> **WHAT THIS TASK INVOLVES**
Using the Data Vault guide, answer these short questions.
1. Which browsers does the guide name as Chromium-based options?
2. On what concept is Coalesce's unique architecture built?
3. Which icon do you click to access the Resource Center?

Data Vault Hands-On Guide (Codelab)

Coalesce is the first cloud-native data transformation solution built for Snowflake, helping data teams tackle transformations at scale by bringing together the flexibility of code, the efficiency of automation, and the speed of an intuitive GUI.

This guide is designed to help you explore the Coalesce interface and learn how to easily transform and model your data with our core capabilities.

What you'll need

A laptop
Chromium-based browser (Chrome or Edge)
Internet connection

What you'll learn

How to navigate the Coalesce interface
How to add data sources to your graph
How to build Data Vault entities
How to prepare your data for transformations
How to join tables
How to apply transformations to individual and multiple columns at once
How to build out a Dimension Nodes
How to make changes to your data and propagate changes across pipelines

Coalesce enables users to build directed acyclic graphs (DAGs) and generate tested, up-to-date datasets for their data consumers. By using Coalesce to address common data management and transformation challenges in an automated, efficient, and scalable manner, data teams can create and manage data pipelines more easily, particularly in enterprise environments.

Uniquely built for efficient transformations

Coalesce's unique architecture is built on the concept of column-aware metadata, meaning that the platform collects, manages, and uses column- and table-level information to help users designing and deploying data warehouses more effectively. This empowers data teams to define data warehouses with column-level understanding, standardize transformations with data patterns (templates) and model data at the column level.

Coalesce also uses column metadata to track past, current, and desired deployment states of data warehouses over time. This provides unparalleled visibility and control of change management workflows, allowing data teams to build and review plans before deploying changes to data warehouses.

About this use case

The exercises in this guide use the sample data provided with your trial Snowflake account, which is focused on fictitious commercial business data including supplier, customer and orders information. For a full overview of the TPC-H schema, please visit Snowflake's documentation.

Let's get familiar with Coalesce by walking through the basic components of the user interface.

There are three interfaces that you can switch between - Build, Deploy & Docs. In the Build interface, you can create, modify and publish nodes that will transform your data. Nodes are visual representations of objects in Snowflake that can be arranged to create a graph (Directed Acyclic Graph, or DAG).

In the Browser tab of the Build interface, you can visualize your node graph using the Graph, Node Grid, and Column Grid views. In the upper right hand corner, there is a person-shaped icon where you can manage your account and user settings.

By clicking the question mark icon, you can access the Resource Center to find product guides, view announcements, request support, and share feedback.

In the Browser tab of the Build interface, you'll build your pipelines using Nodes. Nodes are visual representations of objects in Snowflake.

Next to the Build interface is the Deploy interface. This is where you will push your pipeline to other environments such as UAT or Production. You will also be able to review the status of any jobs that have previously been run.

> **MATERIAL SHOWN**
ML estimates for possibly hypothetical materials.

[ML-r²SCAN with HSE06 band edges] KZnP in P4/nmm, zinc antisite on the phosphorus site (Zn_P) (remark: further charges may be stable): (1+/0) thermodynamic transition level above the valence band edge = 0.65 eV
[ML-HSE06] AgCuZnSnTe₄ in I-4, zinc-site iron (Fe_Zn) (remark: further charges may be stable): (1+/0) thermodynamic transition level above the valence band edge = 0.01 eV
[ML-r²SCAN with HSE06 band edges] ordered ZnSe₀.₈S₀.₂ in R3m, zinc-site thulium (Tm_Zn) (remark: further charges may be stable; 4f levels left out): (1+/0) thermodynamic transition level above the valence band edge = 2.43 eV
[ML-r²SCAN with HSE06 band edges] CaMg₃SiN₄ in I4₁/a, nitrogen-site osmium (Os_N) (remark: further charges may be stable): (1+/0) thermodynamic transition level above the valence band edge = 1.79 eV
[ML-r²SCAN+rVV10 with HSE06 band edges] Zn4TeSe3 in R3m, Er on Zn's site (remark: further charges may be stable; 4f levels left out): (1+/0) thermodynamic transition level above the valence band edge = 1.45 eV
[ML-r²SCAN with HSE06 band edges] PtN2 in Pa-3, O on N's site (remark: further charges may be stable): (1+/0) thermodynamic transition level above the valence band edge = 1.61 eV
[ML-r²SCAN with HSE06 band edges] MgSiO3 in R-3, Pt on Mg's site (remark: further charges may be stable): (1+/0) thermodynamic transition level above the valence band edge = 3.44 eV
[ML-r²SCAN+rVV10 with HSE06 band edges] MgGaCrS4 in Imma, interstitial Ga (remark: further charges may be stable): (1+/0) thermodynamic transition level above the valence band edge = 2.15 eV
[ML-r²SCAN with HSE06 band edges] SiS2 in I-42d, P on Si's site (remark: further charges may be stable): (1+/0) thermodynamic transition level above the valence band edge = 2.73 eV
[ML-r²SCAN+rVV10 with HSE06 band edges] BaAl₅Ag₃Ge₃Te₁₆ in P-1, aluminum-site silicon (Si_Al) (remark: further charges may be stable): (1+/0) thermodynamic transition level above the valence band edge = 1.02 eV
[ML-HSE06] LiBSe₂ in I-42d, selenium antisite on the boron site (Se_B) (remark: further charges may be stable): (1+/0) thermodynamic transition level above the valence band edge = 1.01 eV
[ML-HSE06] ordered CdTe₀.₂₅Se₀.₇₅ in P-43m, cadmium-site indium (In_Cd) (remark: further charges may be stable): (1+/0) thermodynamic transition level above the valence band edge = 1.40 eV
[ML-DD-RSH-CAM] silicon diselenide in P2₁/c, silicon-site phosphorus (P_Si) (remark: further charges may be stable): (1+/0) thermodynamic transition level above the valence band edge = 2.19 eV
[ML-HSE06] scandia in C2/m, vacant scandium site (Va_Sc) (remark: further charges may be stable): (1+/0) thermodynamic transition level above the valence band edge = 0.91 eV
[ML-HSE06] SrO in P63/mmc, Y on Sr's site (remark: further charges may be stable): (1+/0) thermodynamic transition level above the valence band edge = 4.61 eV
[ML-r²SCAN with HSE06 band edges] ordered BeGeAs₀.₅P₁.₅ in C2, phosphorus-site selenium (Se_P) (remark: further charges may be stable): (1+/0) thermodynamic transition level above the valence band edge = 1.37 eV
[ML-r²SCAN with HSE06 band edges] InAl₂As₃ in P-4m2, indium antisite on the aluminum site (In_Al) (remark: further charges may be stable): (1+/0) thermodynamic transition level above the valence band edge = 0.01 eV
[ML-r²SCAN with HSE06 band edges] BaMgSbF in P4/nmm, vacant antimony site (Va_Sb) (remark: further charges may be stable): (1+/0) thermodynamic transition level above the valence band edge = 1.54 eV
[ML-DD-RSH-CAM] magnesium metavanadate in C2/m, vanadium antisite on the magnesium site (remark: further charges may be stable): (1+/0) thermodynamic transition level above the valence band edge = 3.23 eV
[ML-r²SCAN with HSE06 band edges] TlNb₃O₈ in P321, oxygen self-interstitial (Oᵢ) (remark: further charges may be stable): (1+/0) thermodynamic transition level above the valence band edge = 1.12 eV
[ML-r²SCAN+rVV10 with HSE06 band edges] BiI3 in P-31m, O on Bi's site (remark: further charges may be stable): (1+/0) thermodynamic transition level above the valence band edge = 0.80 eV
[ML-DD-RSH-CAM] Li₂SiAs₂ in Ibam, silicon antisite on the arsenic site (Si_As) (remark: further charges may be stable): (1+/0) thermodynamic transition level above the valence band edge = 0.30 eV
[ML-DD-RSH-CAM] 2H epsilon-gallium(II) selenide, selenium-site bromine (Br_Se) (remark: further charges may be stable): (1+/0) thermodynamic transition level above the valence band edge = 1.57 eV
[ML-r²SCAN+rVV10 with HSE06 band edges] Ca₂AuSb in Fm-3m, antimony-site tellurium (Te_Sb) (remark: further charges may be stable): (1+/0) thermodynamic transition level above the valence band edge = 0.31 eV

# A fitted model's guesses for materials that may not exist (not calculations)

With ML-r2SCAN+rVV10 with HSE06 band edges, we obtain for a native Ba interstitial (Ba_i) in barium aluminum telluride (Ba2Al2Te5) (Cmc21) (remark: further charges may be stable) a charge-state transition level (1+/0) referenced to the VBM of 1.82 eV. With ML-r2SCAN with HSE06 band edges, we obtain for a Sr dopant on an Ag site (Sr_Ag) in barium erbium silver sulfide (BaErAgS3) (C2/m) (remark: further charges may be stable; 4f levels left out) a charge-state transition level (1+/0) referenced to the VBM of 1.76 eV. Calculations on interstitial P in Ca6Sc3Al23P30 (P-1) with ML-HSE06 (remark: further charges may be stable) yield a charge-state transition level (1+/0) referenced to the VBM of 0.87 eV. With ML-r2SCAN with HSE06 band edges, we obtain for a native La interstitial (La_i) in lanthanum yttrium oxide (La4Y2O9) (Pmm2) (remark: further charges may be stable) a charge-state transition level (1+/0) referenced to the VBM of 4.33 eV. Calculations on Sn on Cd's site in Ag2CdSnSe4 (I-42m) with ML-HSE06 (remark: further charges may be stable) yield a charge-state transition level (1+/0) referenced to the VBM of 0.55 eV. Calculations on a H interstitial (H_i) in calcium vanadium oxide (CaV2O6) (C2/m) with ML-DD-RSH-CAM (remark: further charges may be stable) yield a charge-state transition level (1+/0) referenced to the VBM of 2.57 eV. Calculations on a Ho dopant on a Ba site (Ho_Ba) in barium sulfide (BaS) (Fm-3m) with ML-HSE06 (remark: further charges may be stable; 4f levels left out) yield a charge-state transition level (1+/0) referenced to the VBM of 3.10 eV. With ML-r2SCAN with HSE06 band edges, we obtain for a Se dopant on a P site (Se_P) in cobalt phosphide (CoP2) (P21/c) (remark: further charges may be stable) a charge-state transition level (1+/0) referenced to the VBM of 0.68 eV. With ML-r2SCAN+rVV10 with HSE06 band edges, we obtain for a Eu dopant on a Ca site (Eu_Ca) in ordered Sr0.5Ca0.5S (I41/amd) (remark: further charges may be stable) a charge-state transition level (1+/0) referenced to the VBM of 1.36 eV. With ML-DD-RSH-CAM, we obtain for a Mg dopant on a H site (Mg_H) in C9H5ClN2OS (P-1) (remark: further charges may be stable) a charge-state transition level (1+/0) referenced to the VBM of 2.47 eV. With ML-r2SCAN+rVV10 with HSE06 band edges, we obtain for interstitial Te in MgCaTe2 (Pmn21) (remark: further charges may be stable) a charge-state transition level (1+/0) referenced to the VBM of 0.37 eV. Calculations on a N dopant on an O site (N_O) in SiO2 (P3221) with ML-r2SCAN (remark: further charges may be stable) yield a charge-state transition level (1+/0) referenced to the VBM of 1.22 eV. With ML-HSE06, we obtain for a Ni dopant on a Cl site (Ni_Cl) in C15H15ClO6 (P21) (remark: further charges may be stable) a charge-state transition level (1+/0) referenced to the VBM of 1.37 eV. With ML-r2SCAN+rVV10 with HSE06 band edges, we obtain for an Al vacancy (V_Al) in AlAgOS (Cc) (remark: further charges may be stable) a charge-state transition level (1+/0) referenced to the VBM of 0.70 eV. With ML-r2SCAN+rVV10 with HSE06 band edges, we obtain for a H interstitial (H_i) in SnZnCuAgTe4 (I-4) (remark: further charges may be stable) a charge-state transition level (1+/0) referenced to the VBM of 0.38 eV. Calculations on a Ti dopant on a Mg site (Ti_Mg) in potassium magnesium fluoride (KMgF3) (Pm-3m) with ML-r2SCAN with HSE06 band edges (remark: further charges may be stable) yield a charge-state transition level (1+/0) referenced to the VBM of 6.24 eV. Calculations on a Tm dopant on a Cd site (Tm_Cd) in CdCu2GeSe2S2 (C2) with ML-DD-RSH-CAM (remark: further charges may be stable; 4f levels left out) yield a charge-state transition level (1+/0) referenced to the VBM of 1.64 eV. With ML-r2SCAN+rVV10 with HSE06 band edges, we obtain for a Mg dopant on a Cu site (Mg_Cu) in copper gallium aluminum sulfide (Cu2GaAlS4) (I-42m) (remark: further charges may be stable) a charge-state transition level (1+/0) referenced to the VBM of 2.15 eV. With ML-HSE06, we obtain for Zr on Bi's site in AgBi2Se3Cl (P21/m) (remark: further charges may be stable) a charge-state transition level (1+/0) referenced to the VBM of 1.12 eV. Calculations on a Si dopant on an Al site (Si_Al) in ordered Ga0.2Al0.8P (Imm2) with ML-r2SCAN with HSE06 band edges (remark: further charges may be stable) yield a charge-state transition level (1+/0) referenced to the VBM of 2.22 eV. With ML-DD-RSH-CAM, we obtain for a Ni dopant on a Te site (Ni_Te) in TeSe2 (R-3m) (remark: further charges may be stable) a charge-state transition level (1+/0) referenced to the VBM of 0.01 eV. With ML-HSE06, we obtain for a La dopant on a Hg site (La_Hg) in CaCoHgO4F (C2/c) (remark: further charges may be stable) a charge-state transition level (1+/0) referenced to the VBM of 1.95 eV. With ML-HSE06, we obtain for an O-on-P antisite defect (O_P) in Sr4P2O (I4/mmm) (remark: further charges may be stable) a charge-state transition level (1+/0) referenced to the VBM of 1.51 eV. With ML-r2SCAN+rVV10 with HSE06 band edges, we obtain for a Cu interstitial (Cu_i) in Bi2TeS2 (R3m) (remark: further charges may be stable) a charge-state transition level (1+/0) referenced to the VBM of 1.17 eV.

> **RESULT OF THIS EXERCISE**
1. The guide names Chrome and Edge.
2. It is built on the concept of column-aware metadata.
3. You click the question mark icon.